We are awash in current affairs, whether the latest policy proposal from the government, a recent election, or the latest scandal. We are so focused on these sometimes that we forget what really matters. The dangers come from three sources, as clearly outlined in Scripture. That’s where Lewis goes next in the talk:

And of course everyone knows what a middle-aged moralist of my type warns his juniors against. He warns them against the World, the Flesh, and the Devil. But one of this trio will be enough to deal with today. The Devil, I shall leave strictly alone. The association between him and me in the public mind has already gone quite as deep as I wish: in some quarters it has already reached the level of confusion, if not of identification. I begin to realise the truth of the old proverb that he who sups with that formidable host needs a long spoon. As for the Flesh, you must be very abnormal young people if you do not know quite as much about it as I do. But on the World I think I have something to say.

Lewis’s clever allusion to The Screwtape Letters takes care of the Devil’s intrusions into life, and since he is speaking to an audience of young adults, he quickly, yet humorously, tackles the Flesh, which is omnipresent at that time of life. “But on the World I think I have something to say,” he adds. And that becomes the springboard for launching into the dangers of The Inner Ring.
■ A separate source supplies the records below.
# ML estimates for real and hypothetical materials (not calculations)

Calculations on Ta₃Ag₂P₅Pd₃Pt₂ [P312] with ML-r²SCAN yield a reflectivity for light of wavelength 550 nm of 48.4 %. With ML-r²SCAN, we obtain for UNiAl [P6̄2m] a reflectivity for light of wavelength 550 nm of 56.4 %. With ML-r2SCAN+rVV10, we obtain for Ag2PbBi2 [P21/m] a reflectivity for light of wavelength 550 nm of 69.2 %. Calculations on AlNiCe [P6̄2m] with ML-r²SCAN yield a reflectivity for light of wavelength 550 nm of 55.1 %. Calculations on ZnMn₂V [P4/mmm] with ML-r²SCAN yield a reflectivity for light of wavelength 550 nm of 50.9 %. With ML-r²SCAN, we obtain for Pt₇Mo₃Ho [Pnma] a reflectivity for light of wavelength 550 nm of 59.9 %. With ML-r²SCAN, we obtain for Zn₅Pd₄Ag [P4/mmm] a reflectivity for light of wavelength 550 nm of 61.5 %. With ML-r²SCAN, we obtain for Ga₂Cu₄La₃ [C2/m] a reflectivity for light of wavelength 550 nm of 57.4 %. Calculations on Rh₆AgIn₉Zn₂Y₆ [P4mm] with ML-r²SCAN yield a reflectivity for light of wavelength 550 nm of 50.4 %. With ML-r²SCAN, we obtain for In₈Bi₃Sb₉Pd₃Rh [P6₃/mmc] a reflectivity for light of wavelength 550 nm of 66.4 %. With ML-r²SCAN, we obtain for PtRh₅W₂ [Amm2] a reflectivity for light of wavelength 550 nm of 63.2 %. With ML-r²SCAN, we obtain for Sn₄GaTi₃Sr₂ [C2/m] a reflectivity for light of wavelength 550 nm of 47.6 %.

Values estimated by a neural network for materials that may not exist (not calculations)

According to ML-hybrid DFT (HSE06), Nb$_2$NiO$_6$ (P321) has an ε$_{inf}$ of 5.4.
According to ML-r2SCAN+rVV10, Sb$_2$Se$_3$(100) [Pnma] covered by TiRu(100) [Pm$\bar{3}$m] (remark: this method failed a lab check) has a work of interfacial separation of 3.1 J m⁻².
According to ML-hybrid DFT (HSE06), a N$_\text{Sb}$ center in Ga$_2$Ca$_5$Sb$_6$ (Pbam) (remark: further charges may be stable) has a (0/−1) thermodynamic transition level above the valence band edge of 0.3 eV.
According to ML-r2SCAN+rVV10, Li3TaSe4 (I-42m) has a rigidity modulus of 8 GPa.
According to ML-DFT (r2SCAN), an isolated In solute atom in Si (Im$\bar{3}$m) has an enthalpy of dissolution of the solute from its elemental form of 1.5 eV.
At the ML-hybrid DFT (HSE06) level, WMoZn$_2$O$_8$ (C2/m) shows a predicted bandgap energy of 3.0 eV.
According to ML-DFT (r2SCAN), InSiP20Rh8 (R3m) has a bulk modulus B of 159 GPa.
At the ML-r2SCAN+rVV10 level, Ba2B6O11 (P2/c) shows an ε$_s$ of 7.
At the ML-DFT (r2SCAN) level, a neutral V$_\text{Ir}$ center in RuFeIr$_2$ (Fm$\bar{3}$m) (iridium-rich environment) shows a formation energy E$_f$ of 1.6 eV.
At the ML-r2SCAN+rVV10 with HSE06 band edges level, the RuAl(110)/single-layer ZrSe$_3$ junction (remark: this method failed a lab check) shows an electron barrier height of 0.2 eV.
At the ML-DFT (r2SCAN) level, a SrLi$_2$SiO$_4$(10$\bar{1}$0) slab (P3$_1$21) shows a surface energy γ of 1.1 J m⁻².
According to ML-r2SCAN+rVV10, the (001) surface of Ag2CdSnSe4 (I-42m) (from the bulk band edges) has an ionisation energy of 5.2 eV.
At the ML-DFT (r2SCAN) level, PdO$_2$ (P6$_3$mc) shows a rigidity modulus of 44 GPa.
At the ML-r2SCAN+rVV10 level, Sn$_3$Ga$_6$B$_2$Br$_{18}$Cl$_4$ (P$\bar{3}$) shows an effective hole mass of 5 m_0.
According to ML-r2SCAN+rVV10, a Ni$_2$Na$_3$O$_5$(001) slab (P$\bar{1}$) has a surface energy γ of 1.0 J m⁻².
At the ML-DFT (r2SCAN) level, Ca3Ag2In7 (R-3m) shows a bulk modulus B of 51 GPa.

This introduction to his main topic is classic Lewis. He humbly takes his place as a “middle-aged moralist,” thereby letting his audience know that he knows how they might perceive him. He can get past their possible reluctance to listen to such a moralist because they realize he knows where they are coming from. He knows his audience.

Those of us who teach, and who attempt to advise and warn, must know our audience also. We must meet them where they are, and we must show them that we know where they are. We must come to them in humility as a fellow learner. If we have something valuable to share, it needs to emanate from the mistakes, false ideas, and, yes, even the sins we have committed. We need to speak from the heart as to how the Lord has taught us to avoid the dangers of the World, the Flesh, and the Devil.

May we do so in the same spirit that C. S. Lewis exhibited that day in 1944.